Iwao Takamoto, the animator who created Scooby-Doo and directed the cartoon classic "Charlotte's Web," died last week. This guy had an amazing career in animation that spanned decades and he worked on such films as Cinderella, Peter Pan, Lady and the Tramp, 101 Dalmatians, The Jetsons and The Flintstones. But he is most remembered for Scooby-Doo. According to an article on msnbc.com, "Takamoto said he created Scooby-Doo after talking with a Great Dane breeder and named him after Frank Sinatra's final phrase in Strangers in the Night." As a kid, I spent hundreds of hours watching shows created by this guy. In many ways, that's why I'm a cartoonist today. R.I.P. Iwao.

Looks like the United States isn't the only country that has a problem with fat asses. According to an article on usatoday.com, "China is super-sizing its children as fast as its economy, prompting fears of an American-style obesity crisis here." Ji Chengye, a leading child-health researcher, proclaims, "China has entered the era of obesity ... The speed of growth is shocking." But bigger children are a source of pride and proof of prosperity for many Chinese. "The old saying, 'A fat child is a healthy child,' is still too prevalent," Ji says. So which will it be, China? Fat or famine? And don't start blaming McDonald's like the idiots here in the U.S. Salesman Liu Guojian sums it up best, "Our daughter will definitely be taller than us. She has eaten better than my wife and I. When I grew up, in winter all we had to eat was cabbage." Dammit, mom! Cabbage soup again?!

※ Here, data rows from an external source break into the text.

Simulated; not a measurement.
{"formula": "La6IrAu2", "space_group": "P2_1/c", "property": "orbital make-up of the electronic states", "method": {"name": "r²SCAN, with Löwdin's projections of the states", "program": "our DFT code", "known_error": "In our tests on 61 crystals, our DFT code and VASP agreed within 0.05 eV on a centre and 1 point on a share nine times in ten, but another choice of orbitals often changes a share by 10 to 60% of itself, and typically moves a centre by 0.1 eV, or by 0.3 for an early metal's d and 0.7 for a metal's p."}, "notes": ["Our DFT code projects the states on free atoms' orbitals, made orthogonal by Löwdin's method, and our own script averages over energy, so counts and shares are approximate.", "The values leave out spin–orbit coupling."], "caution": "Some of these results are doubtful; see the notes after them.", "values": {"filled_shells": null, "shares_at_the_fermi_level_percent": null}, "structure": {"cell": {"a": 7.16, "b": 7.623, "c": 12.49, "beta": 120.28}, "sites": [["La", "4e", 0.1063, 0.0383, 0.2538], ["La", "4e", 0.2468, 0.6834, 0.0712], ["La", "4e", 0.3738, 0.1933, 0.0634], ["Ir", "2a", 0, 0, 0], ["Au", "4e", 0.325, 0.1032, 0.7734]], "relaxed_in": "r²SCAN", "starting_structure": "a calculated one from the Alexandria database"}, "ground_state": {"method": "r²SCAN", "program": "our DFT code", "energy_above_hull_meV_per_atom": 41, "magnetic_order": "ferromagnetic", "kind_of_order_is_decided_in_this_method": false}, "notes_on_the_results": {"notes": ["A run for this analysis departs from the ground state's: a moment differs by 0.45 μB. So one of the two isn't converged, or they are in different states. For that reason its figures, which follow, don't count as the crystal's values. Filled states per atom, of the shells that this analysis covers, with their centre, and in brackets their mean energies around the 10% and the 90% mark: La 5d, 2.2 electrons at −1.64 eV (−4.50 to −0.19); La 4f, 0.1 electrons at −1.91 eV (−4.69 to −0.14); Ir 5d, 7.9 electrons at −3.18 eV (−3.39 to −2.82); Au 5d, 9.5 electrons at −5.08 eV (−5.23 to −4.91). Energies are from the Fermi level, and states are counted down to −12 eV, or −17 for La 5d. A shell may have gaps between its marks, and a little weight in a distant band can pull either one far out. The d shell of La is wide enough to take in part of its neighbours' states, so its count can be too high. The f shell of La is empty in the free atom, so what is counted in it is mixed in from other states, and depends much on the projection.", "A run for this analysis departs from the ground state's: a moment differs by 0.45 μB. So one of the two isn't converged, or they are in different states. For that reason its figures, which follow, don't count as the crystal's values. States at the Fermi level, per eV and per atom of each element: La 5d 1.097, La 4f 0.116, Ir 5d 0.198 and Au 5d 0.057. So the states there are 73% La 5d, 8% La 4f, 2% Ir 5d, 1% Au 5d and 16% in other orbitals. The d shell of La is wide enough to take in part of its neighbours' states, so its share can be too high. The f shell of La is empty in the free atom, so its share depends much on the projection. All the states, of both spins, per eV and atom: 1.007 at the Fermi level. Below it they average 1.040 over 0.3 eV and 0.820 over 1.5 eV, and above it 1.087 and 1.507. Within 1.5 eV of the Fermi level, and averaged over about 0.1 eV, that density is highest (1.93) at the upper end of that range. It is lowest (0.64) at −0.90 eV.", "The remaining notes are on the crystal's structure and ground state.", "The magnetic order is undecided, since a rougher run with opposed spins, which are slight within the atomic spheres, ended near or below parallel spins and wasn't followed up. DFT often gives a metal weak moments that the real one lacks, so this one's may not be real."]}, "run_times": {"this_property": ["Our DFT code, r²SCAN single point with density of states, 2 runs (18 atoms, 486-point k-mesh for the density of states, spin-polarised): 13 min (100 k-points) and 22 min (280 k-points) on 16 vCPUs (Intel Xeon)."]}}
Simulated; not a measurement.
{"formula": "Mg2AlCr3S8", "space_group": "R-3m", "property": "orbital make-up of the electronic states", "method": {"name": "r²SCAN, with Löwdin's projections of the states", "program": "our DFT code", "known_error": "In our tests on 61 crystals, our DFT code and VASP agreed within 0.05 eV on a centre and 1 point on a share nine times in ten, but another choice of orbitals often changes a share by 10 to 60% of itself, and typically moves a centre by 0.1 eV, or by 0.3 for an early metal's d and 0.7 for a metal's p."}, "notes": ["Our DFT code projects the states on free atoms' orbitals, made orthogonal by Löwdin's method, and our own script averages over energy, so counts and shares are approximate.", "A shell's centre is the mean energy of the middle 80% of its filled states, over all its element's atoms, and its marks are the means around their 10% and 90% points. Its count includes its share of the bonds, so a formally empty shell has one too.", "Energies are from the valence-band top, and states are counted down to −17 eV. A shell may have gaps between its marks, so its centre is a mean and needn't be a level. Weight in a distant band can pull a mark far out, and the centre too.", "The shares of the highest filled and the lowest empty state are means over any states that are degenerate with them. Those within 0.3 eV can differ, since a flatter band nearby can outweigh that state.", "The rest of the states lies in shells that aren't named, such as most elements' outer s, or in no orbital, as between the atoms. Most metals' empty p shells aren't projected on, so their neighbours' counts and shares take in part of that weight.", "The remaining notes are on the crystal's structure and ground state.", "r²SCAN can choose the wrong magnetic order, or give one to a crystal that really has none."], "caution": "The crystal's structure or ground state is in some doubt; see the notes after the results.", "values": {"filled_shells": {"Al 3p": {"electrons_per_atom": 1.7, "centre_eV": null, "lower_mark_eV": null, "upper_mark_eV": -1.7}, "Cr 3d": {"electrons_per_atom": 4.6, "centre_eV": -1.68, "lower_mark_eV": -4.7, "upper_mark_eV": -0.4}, "S 3p": {"electrons_per_atom": 4.9, "centre_eV": -2.42, "lower_mark_eV": -4.5, "upper_mark_eV": -0.6}}, "shares_within_0.3_eV_of_the_valence_band_top_percent": {"S 3p": 66, "Cr 3d": 31, "Al 3p": 1, "the rest": 3}, "shares_within_0.3_eV_of_the_conduction_band_bottom_percent": {"Cr 3d": 56, "S 3p": 30, "the rest": 14}, "shares_of_the_highest_filled_state_percent": {"S 3p": 67, "Cr 3d": 29, "Al 3p": 1, "the rest": 3}, "shares_of_the_lowest_empty_state_percent": {"Cr 3d": 58, "S 3p": 27, "the rest": 15}}, "structure": {"cell": {"a": 7.209, "c": 17.569}, "sites": [["Mg", "6c", 0, 0, 0.3759], ["Al", "3a", 0, 0, 0], ["Cr", "9d", 0.5, 0, 0.5], ["S", "6c", 0, 0, 0.2377], ["S", "18h", 0.1499, 0.8501, 0.0872]], "relaxed_in": "r²SCAN", "starting_structure": "a calculated one from the Materials Project"}, "ground_state": {"method": "r²SCAN", "program": "our DFT code", "energy_above_hull_meV_per_atom": 1, "magnetic_order": "antiferromagnetic"}, "notes_on_the_results": {"notes": ["Part of Al 3p lies far down, among the s bands, which pull its lower mark down to −12.7 eV, and can pull its centre too, which comes out at −7.22 eV, so neither is given as a value.", "The remaining notes are on the crystal's structure and ground state.", "Without a U, the gap in r²SCAN of a compound with moments on an open d shell can be several times too narrow."]}, "run_times": {"this_property": ["Our DFT code, r²SCAN single point with density of states (28 atoms, 4×4×4 k-mesh, 9×9×9 k-mesh for the density of states, spin-polarised): 46 s on 16 vCPUs (AMD EPYC)."]}}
0.9454], ["O", 0.572, 0.2047, 0.9537], ["Zr", 0.0077, 0.803, 0.9137], ["Si", 0.9537, 0.298, 0.8412], ["Si", 0.6933, 0.3187, 0.6803], ["Si", 0.7775, 0.4424, 0.7911], ["Si", 0.9129, 0.3271, 0.9314], ["O", 0.6939, 0.4595, 0.6742], ["O", 0.4493, 0.7984, 0.5222], ["Si", 0.9051, 0.9296, 0.5102], ["O", 0.9449, 0.1586, 0.8272], ["O", 0.1166, 0.1548, 0.4495], ["O", 0.5236, 0.068, 0.706], ["O", 0.9441, 0.0777, 0.6725], ["O", 0.8371, 0.0109, 0.6053], ["Si", 0.9155, 0.3206, 0.5631], ["O", 0.0875, 0.3297, 0.8485], ["Si", 0.5165, 0.9852, 0.6671], ["O", 0.8382, 0.9651, 0.7934], ["O", 0.8911, 0.6294, 0.562], ["O", 0.0176, 0.6909, 0.5001], ["O", 0.8335, 0.0437, 0.5263], ["Si", 0.1707, 0.4788, 0.521], ["O", 0.6123, 0.6244, 0.4435], ["O", 0.548, 0.3245, 0.7102], ["O", 0.0118, 0.9074, 0.5413], ["O", 0.5137, 0.6721, 0.9486], ["Si", 0.8828, 0.6458, 0.7389], ["O", 0.3464, 0.3592, 0.8372], ["O", 0.0119, 0.6259, 0.8989], ["Si", 0.1374, 0.6888, 0.7335], ["O", 0.1816, 0.0661, 0.5328], ["Si", 0.9859, 0.5527, 0.5877], ["O", 0.6472, 0.4532, 0.5272], ["Si", 0.538, 0.7942, 0.644], ["Si", 0.7566, 0.85, 0.786], ["Zr", 0.2273, 0.9718, 0.8777], ["O", 0.4876, 0.2421, 0.5804], ["Si", 0.5092, 0.9582, 0.8657], ["O", 0.3002, 0.1347, 0.7219], ["Si", 0.3131, 0.6753, 0.7691], ["O", 0.0991, 0.5231, 0.56], ["O", 0.8149, 0.5798, 0.4891], ["O", 0.5282, 0.0935, 0.8496], ["O", 0.7311, 0.7853, 0.8276], ["Si", 0.7026, 0.1724, 0.9401], ["O", 0.3949, 0.9517, 0.8934], ["O", 0.9477, 0.9534, 0.4654], ["O", 0.2323, 0.5971, 0.5035], ["O", 0.6376, 0.6737, 0.5552]]}, "structure_after_r2scan": {"lattice_angstrom": [[11.336, 0.0, 0.0], [0.0, 11.336, 0.0], [0.0, 0.0, 33.44]], "sites_fractional": [["Ga", 0.0127, 0.0352, 0.4262], ["Ga", 0.2414, 0.2127, 0.4188], ["Ga", 0.0539, 0.486, 0.4327], ["Ga", 0.2835, 0.8158, 0.4232], ["Ga", 0.4916, 0.0149, 0.4194], ["Ga", 0.7037, 0.2577, 0.4196], ["Ga", 0.5131, 0.5129, 0.4213], ["Ga", 0.7177, 0.7023, 0.4181], ["As", 0.1375, 0.3667, 0.3813], ["As", 0.3713, 0.1183, 0.3725], ["As", 0.1208, 0.8917, 0.383], ["As", 0.3719, 0.642, 0.3862], ["As", 0.6146, 0.3875, 0.3727], ["As", 0.8622, 0.1365, 0.3863], ["As", 0.6307, 0.8788, 0.3856], ["As", 0.8869, 0.6081, 0.3876], ["Ga", 0.9951, 0.2504, 0.3404], ["Ga", 0.2419, 0.9934, 0.3352], ["Ga", 0.9979, 0.7473, 0.3424], ["Ga", 0.2552, 0.509, 0.3406], ["Ga", 0.4983, 0.2515, 0.3354], ["Ga", 0.7531, 0.0017, 0.3405], ["Ga", 0.5012, 0.7525, 0.3406], ["Ga", 0.7588, 0.5053, 0.3383], ["As", 0.125, 0.125, 0.2966], ["As", 0.375, 0.375, 0.2966], ["As", 0.125, 0.625, 0.2966], ["As", 0.375, 0.875, 0.2966], ["As", 0.625, 0.125, 0.2966], ["As", 0.875, 0.375, 0.2966], ["As", 0.625, 0.625, 0.2966], ["As", 0.875, 0.875, 0.2966], ["Ga", 0.0, 0.0, 0.2543], ["Ga", 0.25, 0.25, 0.2543], ["Ga", 0.0, 0.5, 0.2543], ["Ga", 0.25, 0.75, 0.2543], 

"r²SCAN+rVV10": {"top_eV": -2.23, "reaction_energy_eV": -2.91}}]}, "Si₃N₄": {"cell": "1.16 nm², 105 atoms before the gas, 1×1 k-points and 510 eV", "whole_molecule": {"held_by": "1 hydrogen bond between its H and the face's N and 1 hydrogen bond between its N and the face's H", "shortest_distances_Å": {"its H to the face's N": 1.96, "its N to the face's H": 2.17}, "bader_charge_of_the_bound_molecule_e": -0.03, "binding_energy_eV": {"r²SCAN+rVV10": -1.09, "rev-vdW-DF2": -1.03, "optB88-vdW": -1.2, "HSE06-D3(BJ)": -1.16, "ωB97M-V": -1.14, "spread": "0.17 eV (16%)"}, "vibrations": "calculated", "desorption": {"log10_prefactor_per_second_at_250_C": 17.1, "log10_rate_constant_per_second": {"r²SCAN+rVV10": [5.5, 7.7, 9.2], "rev-vdW-DF2": [6.1, 8.2, 9.7], "optB88-vdW": [4.1, 6.7, 8.3], "HSE06-D3(BJ)": [4.5, 7.0, 8.6], "ωB97M-V": [4.8, 7.2, 8.8], "spread": [2.0, 1.5, 1.4]}}}, "fastest_reaction_by_r²SCAN+rVV10_at_250_C": {"equation": "NH₂* + benzotriazole → C₆H₄N₃* + NH₃", "doubts": ["Some of these results are doubtful; see the notes after them."], "sort": "condensation of its N–H with the face's N–H group", "lengths_at_its_top_Å": {"N–H, parting": 2.52, "H–N, forming": 1.01, "Si–N, forming": 1.85}, "barrier_eV": {"r²SCAN+rVV10": 1.17, "rev-vdW-DF2": 1.13, "optB88-vdW": 1.16, "HSE06-D3(BJ)": 1.26, "ωB97M-V": 1.22, "spread": "0.13 eV (11%)"}, "top_eV": {"r²SCAN+rVV10": 0.09, "rev-vdW-DF2": 0.1, "optB88-vdW": -0.04, "HSE06-D3(BJ)": 0.09, "ωB97M-V": 0.08, "spread": "0.14 eV"}, "reaction_energy_with_the_by_product_in_the_gas_eV": {"r²SCAN+rVV10": -0.21, "rev-vdW-DF2": -0.22, "optB88-vdW": -0.3, "HSE06-D3(BJ)": -0.23, "ωB97M-V": -0.19, "spread": "0.11 eV (52%)"}, "desorption_barrier_of_the_by_product_eV": {"r²SCAN+rVV10": 0.53, "rev-vdW-DF2": 0.49, "optB88-vdW": 0.54, "HSE06-D3(BJ)": 0.54, "ωB97M-V": 0.52, "spread": "0.05 eV (9%)"}, "vibrations": "calculated", "log10_prefactor_per_second_at_250_C": 12.9, "notes_on_the_results": {"doubts": ["Its saddle is very loose, or another motion's."]}}, "log10_rate_of_the_fastest_reaction_per_site_per_second": {"r²SCAN+rVV10": [-1.5, -0.8, -0.6], "rev-vdW-DF2": [-1.5, -1.0, -0.7], "optB88-vdW": [-1.0, 0.4, 0.5], "HSE06-D3(BJ)": [-2.2, -0.9, -0.6], "ωB97M-V": [-1.8, -0.8, -0.5], "spread": [1.2, 1.4, 1.2]}, "other_reactions": [{"equation": "benzotriazole → C₆H₄N₃* + H*, by N–H scission, opening one of the face's Si–N bonds", "r²SCAN+rVV10": {"top_eV": -0.64, "reaction_energy_eV": -0.82}, "notes_on_the_results": {"doubts": ["At 250 °C its product mostly falls back."]}}]}}, "inhibitor_layers": {"Ru(0001)": {"form": "a layer of C₆H₅N₃ from benzotriazole, held by N–Ru and C–Ru bonds (benzotriazole → C₆H₅N₃*)", "molecules_in_the_cell": 3, "molecules_per_nm2": 1.9, "height_Å": 3.2, "bonds_to_the_face": {"C–Ru": {"for_each_molecule": 4.3, "mean_Å": 2.31}, "N–Ru": {"for_each_molecule": 6.0, "mean_Å": 2.07}}, "share_of_the_face_hidden_from_above": 0.8, "widest_opening_from_above_Å": 3.4, "widest_opening_with_one_missing_Å": 5.8, "energy_of_adding_the_first_eV": {"r²SCAN+rVV10": -4.78, "rev-vdW-DF2": -4.21, "optB88-vdW": -3.9, "spread": "0.88 eV (18%)"}, "energy_of_adding_the_last_eV": {"r²SCAN+rVV10": -3.46, "rev-vdW-DF2": -3.04, "optB88-vdW": -3.02, "spread": "0.44 eV (13%)"}, "energy_of_adding_one_more_than_our_cut_off_eV": {"r²SCAN+rVV10": -2.37, "rev-vdW-DF2": -2.1, "optB88-vdW": -2.43, "spread": "0.33 eV (14%)"}}, "Si₃N₄": {"form": "a layer of C₆H₄N₃ from benzotriazole, held by N–Si bonds, in place of some of the face's NH₂ (benzotriazole + NH₂* → C₆H₄N₃* + NH₃)", "molecules_in_the_cell": 4, "molecules_per_nm2": 3.4, "height_Å": 5.2, "bonds_to_the_face": {"N–Si": {"for_each_molecule": 1.0, "mean_Å": 1.82}}, "hydrogen_bonds": {"the face's N–H to its N": {"for_each_molecule": 1.0, "mean_Å": 2.01}}, "share_of_the_face_hidden_from_above": 0.81, "widest_opening_from_above_Å": 2.6, "widest_opening_with_one_missing_Å": 3.7, "face's_protons_left_in_the_cell": {"N–H": 7}, "energy_of_adding_the_first_eV": {"r²SCAN+rVV10": -0.5, "rev-vdW-DF2": -0.49, "optB88-vdW": -0.61, "HSE06-D3(BJ)": -0.56, "ωB97M-V": -0.54, "spread": "0.12 eV (24%)"}, "energy_of_adding_the_last_eV": {"r²SCAN+rVV10": -0.02, "rev-vdW-DF2": 0.0, "optB88-vdW": -0.22, "HSE06-D3(BJ)": -0.1, "ωB97M-V": -0.09, "spread": "0.22 eV"}, "energy_of_adding_one_more_than_our_cut_off_eV": {"r²SCAN+rVV10": 0.42, "rev-vdW-DF2": 0.51, "optB88-vdW": 0.25, "HSE06-D3(BJ)": 0.52, "ωB97M-V": 0.22, "spread": "0.30 eV (71%)"}, "loss_by_heat": {"equation": "C₆H₄N₃* + H* → benzotriazole", "doubts": ["Some of these results are doubtful; see the notes after them."], "top_eV": {"r²SCAN+rVV10": 3.16, "rev-vdW-DF2": 2.97, "optB88-vdW": 2.95, "HSE06-D3(BJ)": 3.22, "ωB97M-V": 3.17, "spread": "0.27 eV (9%)"}, "reaction_energy_with_the_by_product_in_the_gas_eV": {"r²SCAN+rVV10": 3.75, "rev-vdW-DF2": 3.48, "optB88-vdW": 3.74, "HSE06-D3(BJ)": 3.89, "ωB97M-V": 3.9, "spread": "0.42 eV (11%)"}, "vibrations": "calculated", "log10_rate_per_molecule_per_second": {"r²SCAN+rVV10": [-28.1, -19.4, -13.6], "rev-vdW-DF2": [-24.3, -16.5, -11.4], "optB88-vdW": [-27.7, -19.0, -13.2], "HSE06-D3(BJ)": [-30.2, -21.1, -15.0], "ωB97M-V": [-30.6, -21.4, -15.2], "spread": [6.3, 4.9, 3.8]}, "notes_on_the_results": {"doubts": ["Its path passes through a minimum at -0.18 eV in r²SCAN+rVV10, and its rate includes the wait there, with another state's vibrations standing in for that minimum's.", "Its saddle is very loose, or another motion's.", "The layer is crowded, in that its weakest molecule gains 0.5 eV less than a lone one in r²SCAN+rVV10. Any one molecule's loss can relieve that, so a fast loss may only thin the layer."]}}, "loss_by_H₂": {"equation": "C₆H₄N₃* + H₂ → benzotriazole + H*", "doubts": ["Some of these results are doubtful; see the notes after them."], "top_eV": {"r²SCAN+rVV10": 2.23, "rev-vdW-DF2": 2.19, "optB88-vdW": 2.26, "HSE06-D3(BJ)": 2.19, "ωB97M-V": 2.42, "spread": "0.23 eV (10%)"}, "reaction_energy_with_the_by_product_in_the_gas_eV": {"r²SCAN+rVV10": 1.2, "rev-vdW-DF2": 1.09, "optB88-vdW": 1.36, "HSE06-D3(BJ)": 1.19, "ωB97M-V": 1.32, "spread": "0.27 eV (22%)"}, "vibrations": "calculated", "log10_rate_per_molecule_per_second": {"r²SCAN+rVV10": [-24.1, -18.9, -15.3], "rev-vdW-DF2": [-23.6, -18.5, -15.0], "optB88-vdW": [-24.5, -19.2, -15.6], "HSE06-D3(BJ)": [-23.7, -18.5, -15.1], "ωB97M-V": [-26.4, -20.7, -16.9], "spread": [2.8, 2.2, 1.9]}, "notes_on_the_results": {"doubts": ["The layer is crowded, in that its weakest molecule gains 0.5 eV less than a lone one in r²SCAN+rVV10. Any one molecule's loss can relieve that, so a fast loss may only thin the layer."]}}}}, "precursor_on_a_full_layer": {"Ru(0001)": {"cell": "1.57 nm², with 142 atoms in the slab and its layer, 2×2 k-points and a cutoff of 510 eV", "not_searched": ["No further reaction was searched, since in the learned potential the precursor reacts freely with the face itself."], "whole_molecule": {"held_by": "no bond or hydrogen bond, going by distances", "shortest_distances_Å": {"its H to the face's Ru": 2.76}, "height_of_its_Ru_above_the_undisturbed_layer's_highest_heavy_atom_Å": 1.9, "bader_charge_of_the_bound_molecule_e": -0.02, "binding_energy_eV": {"r²SCAN+rVV10": -1.15, "rev-vdW-DF2": -0.95, "optB88-vdW": -1.22, "spread": "0.27 eV (23%)"}, "vibrations": "estimated", "desorption": {"log10_prefactor_per_second_at_250_C": 18.2, "log10_rate_constant_per_second": {"r²SCAN+rVV10": [5.9, 8.3, 9.8], "rev-vdW-DF2": [8.3, 10.2, 11.5], "optB88-vdW": [5.0, 7.6, 9.3], "spread": [3.3, 2.6, 2.2]}}}, "fastest_reaction_by_r²SCAN+rVV10_at_250_C": {"equation": "Ru(EtCp)₂ → C₁₄H₁₇Ru* + H*, by C–H scission", "doubts": ["Some of these results are doubtful; see the notes after them."], "sort": "scission of one of its C–H bonds", "lengths_at_its_top_Å": {"C–H, parting": 1.54}, "barrier_eV": {"r²SCAN+rVV10": 0.53, "rev-vdW-DF2": 0.63, "optB88-vdW": 0.76, "spread": "0.23 eV (43%)"}, "top_eV": {"r²SCAN+rVV10": -0.62, "rev-vdW-DF2": -0.32, "optB88-vdW": -0.46, "spread": "0.30 eV (48%)"}, "reaction_energy_eV": {"r²SCAN+rVV10": -1.17, "rev-vdW-DF2": -0.78, "optB88-vdW": -0.9, "spread": "0.39 eV (33%)"}, "vibrations": "from the clean face and estimated", "log10_prefactor_per_second_at_250_C": 12.8, "notes_on_the_results": {"doubts": ["By r²SCAN+rVV10 at 250 °C its H could return within a second, so its rate holds only if that H is carried off."]}}, "log10_rate_of_the_fastest_reaction_per_site_per_second": {"r²SCAN+rVV10": [4.2, 4.1, 4.1], "rev-vdW-DF2": [4.2, 3.9, 3.3], "optB88-vdW": [4.2, 4.1, 4.0], "spread": [0.0, 0.2, 0.8]}}, "Si₃N₄": {"cell": "1.16 nm², with 145 atoms in the slab and its layer, 1×1 k-points and a cutoff of 510 eV", "whole_molecule": {"held_by": "no bond or hydrogen bond, going by distances", "shortest_distances_Å": {"its Ru to an inhibitor's H": 3.19}, "height_of_its_Ru_above_the_undisturbed_layer's_highest_heavy_atom_Å": 1.7, "bader_charge_of_the_bound_molecule_e": 0.0, "binding_energy_eV": {"r²SCAN+rVV10": -0.71, "rev-vdW-DF2": -0.63, "optB88-vdW": -0.93, "HSE06-D3(BJ)": -0.74, "spread": "0.30 eV (42%)"}, "vibrations": "estimated", "desorption": {"log10_prefactor_per_second_at_250_C": 18.2, "log10_rate_constant_per_second": {"r²SCAN+rVV10": [11.2, 12.5, "at once"], "rev-vdW-DF2": [12.1, "at once", "at once"], "optB88-vdW": [8.4, 10.3, 11.6], "HSE06-D3(BJ)": [10.7, 12.2, "at once"], "spread": [3.7, null, null]}}}, "fastest_reaction_by_r²SCAN+rVV10_at_250_C": {"equation": "N–H* + Ru(EtCp)₂ → N–Ru(EtCp)* + EtCpH", "doubts": ["Some of these results are doubtful; see the notes after them."], "sort": "exchange of its EtCp with the face's N–H", "lengths_at_its_top_Å": {"N–H, parting": 1.32, "H–C, forming": 1.44, "Ru–N, forming": 2.13}, "barrier_eV": {"r²SCAN+rVV10": 6.52, "rev-vdW-DF2": 6.52, "optB88-vdW": 6.36, "HSE06-D3(BJ)": 6.81, "spread": "0.45 eV (7%)"}, "top_eV": {"r²SCAN+rVV10": 5.82, "rev-vdW-DF2": 5.89, "optB88-vdW": 5.43, "HSE06-D3(BJ)": 6.07, "spread": "0.64 eV (11%)"}, "vibrations": "from the clean face and estimated", "log10_prefactor_per_second_at_250_C": 12.9, "notes_on_the_results": {"doubts": ["A constrained structure stands in for its transition state, so its rate is rough. Its final products' energy isn't known.", "Its top is a structure with its reacting bonds held where the learned potential's scan along them was highest.", "It lay so high that DFT searched for no saddle, and the products weren't calculated.", "DFT only partly relaxed its top, which leaves that too high."]}}, "log10_rate_of_the_fastest_reaction_per_site_per_second": {"r²SCAN+rVV10": [-70.1, -56.9, -48.0],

What's the worst kind of pizza you've ever heard of? BBQ Chicken pizza? Pineapple pizza? Not even close to this one. I was reading about the latest woes of pizza restaurant chain Pizza Patron. According to an article on cnn.com, "[The] pizza chain has been hit with death threats and hate mail after offering to accept Mexican pesos, becoming another flashpoint in the nation's debate over immigrants." Now, receiving death threats because you accept pesos for purchases is a travesty, really. Who cares if they accept pesos? Does that warrant death threats? No. But this does. The article goes on to explain, "The take-home menus are in both English and Spanish, and the dishes include the La Mexicana pizza, with spicy chorizo sausage [and] La Barbacoa pizza, topped with spicy pulled pork." Barbacoa pizza??? That has got to be the worst idea I've ever heard of. They better serve that with a 32oz. Pepto-Bismol and a side of chocolate Ex-Lax. Daddy's gonna be hurting in the morning.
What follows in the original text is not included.